Excel, the free ‘CRM’
Almost everyone already uses it, and it’s free (or at the very least part of your standard Microsoft package). We find out that Excel can be used for much more than spreadsheets. Excel is the go-to tool for business. Odds are you and your team are already using it to manage and cut data and create graphs but it can also be used to produce business critical analytics and much more.
“The building blocks for a basic CRM are there”, explains Elton Boocock, Managing Director, Business Pilot, “and for a lot of micro businesses, that’s exactly what they need.”
So what are the options when you feel that Excel isn’t helping you enough? Let’s look closer at what CRM means for installation companies.
What is a CRM and do I need one?
CRM stands for Customer Relationship Management. It’s a software tool which can be used to replace lots of different spreadsheets and helps you to run your business more profitably and successfully by automating tasks and freeing up resource, while improving customer experience through better communication.
“Think of a CRM as doing everything you currently do only better, never losing sight of a lead again, never searching for that email because it’s automatically linked and stored against a specific job on your system; planning and scheduling jobs more effectively; and importantly giving you a real time understanding of cashflow and profitability.”
How Excel be used as a CRM for free
Excel can help you do a lot of the things a CRM does only for free. It’s easy to capture data, filter and organise leads into unqualified, qualified, quoted, won or lost, and pull that data through to a spreadsheet or graphic which allows you to track the headline performance of your business.
You can also apply notes against each lead or link out to documents in your filing systems.
“The real benefit of using Excel is that everyone knows how to use it, and you can shape your CRM to your own business processes”, continues Elton. “The really important thing is that you keep the data up to date but as long as you do, Excel gives you the basics of a CRM – and for a lot of small businesses, that’s all they need.”
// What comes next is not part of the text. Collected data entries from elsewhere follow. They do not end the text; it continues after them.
r2SCAN with spin–orbit coupling + Boltzmann transport with a constant relaxation time predicts that GeSbZr (P4/nmm) (cell and coordinates from the r²SCAN meta-GGA) (remark: the same calculation in r2SCAN missed its lab check on Hall coefficients for a constant mean free path; a component's sign depends on the scattering that is assumed; so anisotropic that a polycrystal's value can lie far from the mean) has an ordinary weak-field Hall coefficient at 295 K (negative if electron-like) (field along a) of -2.08 ×10⁻¹⁰ m³/C, an ordinary weak-field Hall coefficient at 295 K (negative if electron-like) (field along c) of 2.81 ×10⁻¹⁰ m³/C and an ordinary weak-field Hall coefficient at 295 K (negative if electron-like) (averaged over directions) of -0.448 ×10⁻¹⁰ m³/C.
LAK + Boltzmann transport with a constant relaxation time gives Mg3Ni2Ti (Fd-3m) (cell and coordinates from the r²SCAN meta-GGA) (remark: the same calculation in r2SCAN missed its lab check on Hall coefficients for a constant mean free path) an ordinary weak-field Hall coefficient at 295 K (negative if electron-like) of 3.55 ×10⁻¹⁰ m³/C.
r2SCAN + Boltzmann transport with a constant mean free path predicts that yuanjiangite (AuSn) (cell and coordinates from the r²SCAN meta-GGA) (remark: this method missed its lab check) has an ordinary weak-field Hall coefficient at 295 K (negative if electron-like) (field along a) of -1.26 ×10⁻¹⁰ m³/C, an ordinary weak-field Hall coefficient at 295 K (negative if electron-like) (field along c) of -2.13 ×10⁻¹⁰ m³/C and an ordinary weak-field Hall coefficient at 295 K (negative if electron-like) (averaged over directions) of -1.55 ×10⁻¹⁰ m³/C.
r2SCAN with spin–orbit coupling + Boltzmann transport with a constant relaxation time gives PtSSb (P213) (cell and coordinates from the r²SCAN meta-GGA) (remark: the same calculation in r2SCAN missed its lab check on Hall coefficients for a constant mean free path; the mean Hall coefficient's sign depends on the scattering that is assumed) an ordinary weak-field Hall coefficient at 295 K (negative if electron-like) of -9.22 ×10⁻¹⁰ m³/C.
r2SCAN with spin–orbit coupling + Boltzmann transport with a constant relaxation time gives NbNiB2 (Pnma) (r2SCAN structure, axes b < a < c) (remark: the same calculation in r2SCAN missed its lab check on Hall coefficients for a constant mean free path; so anisotropic that a polycrystal's value can lie far from the mean) an ordinary weak-field Hall coefficient at 295 K (negative if electron-like) (field along a) of -10.9 ×10⁻¹⁰ m³/C, an ordinary weak-field Hall coefficient at 295 K (negative if electron-like) (field along b) of 4.11 ×10⁻¹⁰ m³/C, an ordinary weak-field Hall coefficient at 295 K (negative if electron-like) (field along c) of 0.439 ×10⁻¹⁰ m³/C and an ordinary weak-field Hall coefficient at 295 K (negative if electron-like) (averaged over directions) of -2.12 ×10⁻¹⁰ m³/C.
LAK + Boltzmann transport with a constant mean free path gives NiP2Ta (Pnma) (structure optimized with r2SCAN, axes chosen so that c > a > b) (remark: the same calculation in r2SCAN missed its lab check) an ordinary weak-field Hall coefficient at 295 K (negative if electron-like) (field along a) of 11.6 ×10⁻¹⁰ m³/C, an ordinary weak-field Hall coefficient at 295 K (negative if electron-like) (field along b) of 3.81 ×10⁻¹⁰ m³/C, an ordinary weak-field Hall coefficient at 295 K (negative if electron-like) (field along c) of 2.50 ×10⁻¹⁰ m³/C and an ordinary weak-field Hall coefficient at 295 K (negative if electron-like) (averaged over directions) of 5.97 ×10⁻¹⁰ m³/C.
PBEsol + Boltzmann transport with a constant mean free path gives Cd2Lu (P6/mmm) (cell and coordinates from the r²SCAN meta-GGA) (remark: the same calculation in r2SCAN missed its lab check; the lattice has imaginary phonons at 295 K in one or more functionals; the mean Hall coefficient's sign depends on the scattering that is assumed) an ordinary weak-field Hall coefficient at 295 K (negative if electron-like) (field along a) of -1.49 ×10⁻¹⁰ m³/C, an ordinary weak-field Hall coefficient at 295 K (negative if electron-like) (field along c) of 2.81 ×10⁻¹⁰ m³/C and an ordinary weak-field Hall coefficient at 295 K (negative if electron-like) (averaged over directions) of -0.060 ×10⁻¹⁰ m³/C.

When is it time to switch to a CRM?
Elton argues that this model works while you’re small and your sales process is straightforward, however, he suggests that in a dynamic and increasingly challenging marketplace, the Excel model has limitations. “No one has had to worry too much about leads for the last couple of years, but the next 12-months is going to be different”, he says. “A CRM helps you to map process as well as track sales and cash. The difference is because everything is linked and connected everything is updated automatically.”
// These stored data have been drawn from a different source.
Calculated properties

The (100) surface of La5Y3O12 (I213) was studied in DFT (r2SCAN) (remark: perhaps lowered by a distortion), where its surface energy γ equals 1.44 J/m^2.

Ag3(BF4)Te (#198) was studied in r²SCAN+rVV10, where its cell volume per atom equals 16.2 Å3/atom.

V5Mo2O19 (vanadium molybdenum oxide) (#6) was studied in r²SCAN+U (remark: the magnetic order is undecided), where its largest atomic magnetic moment equals 0.48 μB, its volume magnetization μ0M equals 0.03 T and its energy of the lowest non-ferromagnetic order relative to the ferromagnetic state equals 0.0 meV per magnetic atom.

Na2IrN (P-3m1) was studied in DFT (r2SCAN), where its theoretical E_gap equals 0.00 eV.

Within RPBE, the (111) surface of MnCoB2 (Amm2) (slab: large) is found to have a DFT (RPBE) adsorption energy for O* of -0.43 eV.

The (110) surface of TaMo2O6 (P42nm) was studied in r²SCAN+U (remark: with the H2O split), where its E_ads(H2O) on a metal or metalloid ion equals -1.46 eV and its cation-site adsorption energy of CO relative to that of H2O equals 0.44 eV.

Sc2S3 (scandium sulfide) (#70) was studied in an optimally tuned hybrid (PBE-based), where its theoretical difference between the minimum direct gap and the fundamental gap with the optimally tuned hybrid functional equals 0.03 eV, its tuned short-range Fock exchange fraction α equals 30.0 % and its mean-square spread of the Wannier orbital chosen for optimal tuning equals 2.22 Å².

Within r²SCAN+U, Hg2Ni3O8 (mercury nickel oxide) (#12) is found to have a magnetization M of 0.00 Bohr magnetons per atom.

“That means you see cash, the status of every job and the impact of changes to your job schedule, in real time, helping you to plan work more effectively and understand the impact changes have on everything from the availability of your fitting or surveying teams to cashflow. “It gives you insight and if you’re going to grow and stay in control of your growth, that’s what you need.”
Run your business more profitably
A CRM gives you more data, more information but makes that data manageable, by doing the hard work for you in the background. Business Pilot, is a natively cloud based CRM and business management tool, which means the information about your business can be accessed securely anywhere at any time. “It captures everything you could possibly capture in your spreadsheets but it slices and dices it, to make that information understandable and usable. “You can extract information on the business that you won, the business that you didn’t and what it cost you, without having to lift a finger”, explains Elton.
Launched in 2017 and designed by installers for installers, Business Pilot connects the dots between sales, operations and financial reporting, from the moment a lead is registered through to completion and even aftercare.
It also has Affinity Partner status with FENSA and a one-click integration which allows installers to register their installations. “It saves them time, money but also reduces the risk of error because information doesn’t have to be inputted over and over again”, Elton says. “It’s the understanding that you get of the profitability of your business, that is however key” he says. “If you follow the steps in Business Pilot, you create a more robust business. You understand your cashflow, where your leads are coming from, is there money in the bank?”
“Excel will do a lot of that but if you have ambitions to scale and to grow it’s very hard to stay on top of business-critical management information without a massive amount of manual input.”
“That costs and can be fraught with risk.”